How we replaced Elasticsearch and MongoDB with Rust and RocksDB
Geocoding stack and open-source ecosystem
- Several commenters relate the approach to existing OSM geocoders like Photon and OSM Express; suggestion that LMDB may suit OSM-like workloads better than RocksDB.
- The described system uses proprietary data (especially for FastText-based semantic models), which makes open-sourcing difficult; idea of swapping in a small open BERT model is raised but with QPS and latency tradeoffs.
- FastText is assumed to power semantic queries like “coffee near me,” while Tantivy handles more structured/address search.
- The company plans to open-source S2 Rust bindings, which might help others build reverse geocoders, but a full Photon replacement is still aspirational.
Motivation and architecture (Rust + RocksDB + Tantivy)
- Author explains the goal as turning a “distributed system problem” (ES/Mongo clusters) into a monolithic, in-process system using embedded storage.
- Memory-mapped indexes plus “just add RAM” are used to reach global coverage; reindexing is done as immutable rebuilds on separate nodes and published as static assets.
- Some argue this replicates what Postgres + pg_search/pgvector, ParadeDB, or similar could do, and see it as another case of reinventing the wheel.
Elasticsearch operations and alternatives
- Mixed experiences: some find ES fragile and high-touch compared to primary datastores; others report large clusters running for years with minimal maintenance if queries and indexing are well-designed.
- Hosted ES/OpenSearch options are mentioned, but data-sovereignty and cost constraints can limit their use.
- ES is praised for flexibility with changing business requirements; missing tooling (like a simple “copy data between nodes” CLI) is noted but workarounds via HTTP APIs exist.

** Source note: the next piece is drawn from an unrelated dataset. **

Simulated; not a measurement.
{"formula": "Cr7C3", "space_group": "Pnma", "property": "relaxed structure and ground state", "method": {"name": "optB86b-vdW", "program": "VASP 6.6.1", "in_general": "The crystal is relaxed with density functional theory in VASP, a plane-wave PAW code, using optB86b-vdW, a nonlocal van der Waals functional, with spin. DFT starts from a learned potential's guess (PET-MAD or PET-OMat) where that lies near the starting structure, and from the starting structure too where the guess goes far. A few collinear magnetic orders are tried wherever a moment survives, and the relaxation keeps the starting symmetry unless such an order lowers it. All this is at 0 K, for perfectly ordered crystals, without zero-point energy, spin–orbit coupling or a Hubbard U. VASP gives the energies, forces and stresses, and our own optimiser moves the atoms and the cell, with the stress corrected for the finite cutoff."}, "values": {"volume_Å3_per_atom": 9.24, "density_g_per_cm3": 7.19, "formation_energy_eV_per_atom": -0.161, "band_gap_eV": 0.0, "magnetic_order": "none"}, "structure": {"cell": {"a": 4.475, "b": 6.881, "c": 12.006}, "sites": [["Cr", "4c", 0.056, 0.25, 0.1266], ["Cr", "4c", 0.2328, 0.25, 0.7057], ["Cr", "4c", 0.2517, 0.25, 0.9174], ["Cr", "8d", 0.0616, 0.0658, 0.3124], ["Cr", "8d", 0.249, 0.0667, 0.5233], ["C", "4c", 0.4651, 0.25, 0.0619], ["C", "8d", 0.0281, 0.0347, 0.8421]], "relaxed_in": "optB86b-vdW", "starting_structure": "a measured one from the Crystallography Open Database", "before_relaxation": {"space_group": "Pnma", "cell": {"a": 4.526, "b": 7.01, "c": 12.142}, "sites": [["Cr", "4c", 0.057, 0.25, 0.126], ["Cr", "4c", 0.25, 0.25, 0.706], ["Cr", "4c", 0.261, 0.25, 0.916], ["Cr", "8d", 0.056, 0.064, 0.311], ["Cr", "8d", 0.25, 0.065, 0.521], ["C", "4c", 0.459, 0.25, 0.062], ["C", "8d", 0.028, 0.029, 0.842]]}}, "measured": ["Measured at an unlisted temperature: a = 4.526 Å, b = 7.010 Å and c = 12.142 Å (Annales de Chimie (Paris) 5, 461, 1970; COD 1009019). The relaxed volume is 4.0% smaller. In the measured cell, the relaxed fractional coordinates put every atom within 0.08 Å of its measured place."], "notes_on_the_results": {"notes": ["Relaxed Cr₇C₃: space group Pnma, 40 atoms in the primitive cell, 9.24 Å³ per atom, 7.19 g/cm³", "Neighbours: Cr1 and Cr4 have 3 C at 1.99 to 2.03 Å and 11 Cr at 2.54 to 2.70 Å. Cr2 has 4 C (2 at 2.07 and 2 at 2.39 Å, the nearest two 92° apart) and 11 Cr at 2.48 to 2.75 Å. Cr3 has 3 C (1 at 1.98 and 2 at 2.00 Å) and 12 Cr at 2.52 to 2.75 Å. Cr5 has 4 C (2 at 2.05 to 2.06 and 2 at 2.42 to 2.49 Å, the nearest two 146° apart) and 11 Cr at 2.47 to 2.68 Å. C1 and C2 have 8 Cr (6 at 1.98 to 2.07 and 2 at 2.39 to 2.49 Å).", "Formation energy: −0.161 eV per atom, from antiferromagnetic bcc Cr (space group Im-3m) and graphite (space group P6_3/mmc).", "Magnetism: no moments. No lower state came from starting with parallel or opposed spins.", "Band gap (optB86b-vdW): none, so it is a metal. The density of states at the Fermi level, averaged over about 0.1 eV, is 0.83 per eV per atom."]}, "run_times": {"this_calculation": ["The learned potential PET-OMat, first guess at the structure, which DFT may not use (40 atoms): 16 s on 4 vCPUs (AMD EPYC).", "VASP, optB86b-vdW single point, 17 runs: from 5.5 min (40 atoms, 12 k-points, spin-polarised, light settings) to 67 min (40 atoms, 60 k-points, spin-polarised, light settings) on 32 vCPUs, summing to 6.5 h.", "The learned potential PET-OMat, finite-difference Hessian to precondition DFT's relaxation (40 atoms): 10 s on 4 vCPUs (Intel Xeon).", "VASP, optB86b-vdW relaxation (40 atoms, 60 k-points, 5 steps): 36 min on 32 vCPUs (Intel Xeon).", "VASP, optB86b-vdW single point with band energies (40 atoms, 120 k-points, bands at 90 k-points): 57 min on 32 vCPUs (AMD EPYC).", "Together these used 257 vCPU-hours."]}}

- Alternatives discussed: Typesense (simple, focused, good DX), DuckDB with spatial extensions (excellent for static or batch geo workloads), Quickwit (Tantivy-based), ManticoreSearch, and Quickwit/MotherDuck for log/OLAP-like use cases.
RocksDB vs LMDB and reliability
- One commenter warns that RocksDB’s LevelDB ancestry might hide operational pain; others counter with multi-year, large-scale RocksDB deployments without correctness issues.
- LMDB is characterized as ideal for read-heavy workloads, extremely low FD usage and almost no tuning, while RocksDB needs more configuration and can consume many FDs.
Datastore innovation and vector search
- Debate over whether “data stores are mostly solved”: some say most enterprises only need Postgres; others argue there’s still real innovation needed around embeddings, filtered ANN, dynamic updates, and hybrid keyword/semantic search.
- Large search engines (ES, Vespa) are seen by some as sufficient for ANN at scale if you pay the complexity and hardware costs; vector DBs are viewed by some as more about ease-of-use than new capabilities.
Other meta points
- Several readers want more concrete details: sharding, replication, failure handling, indexing latency, durability, and benchmarks.
- Minor side threads critique the marketing tone, the non-open-sourcing, FastText’s maintenance status, and the title’s inclusion of “Rust” (a language) alongside ES and MongoDB (databases).
- There is also a tangential but lively discussion about “in-office culture” as a benefit versus remote work preferences.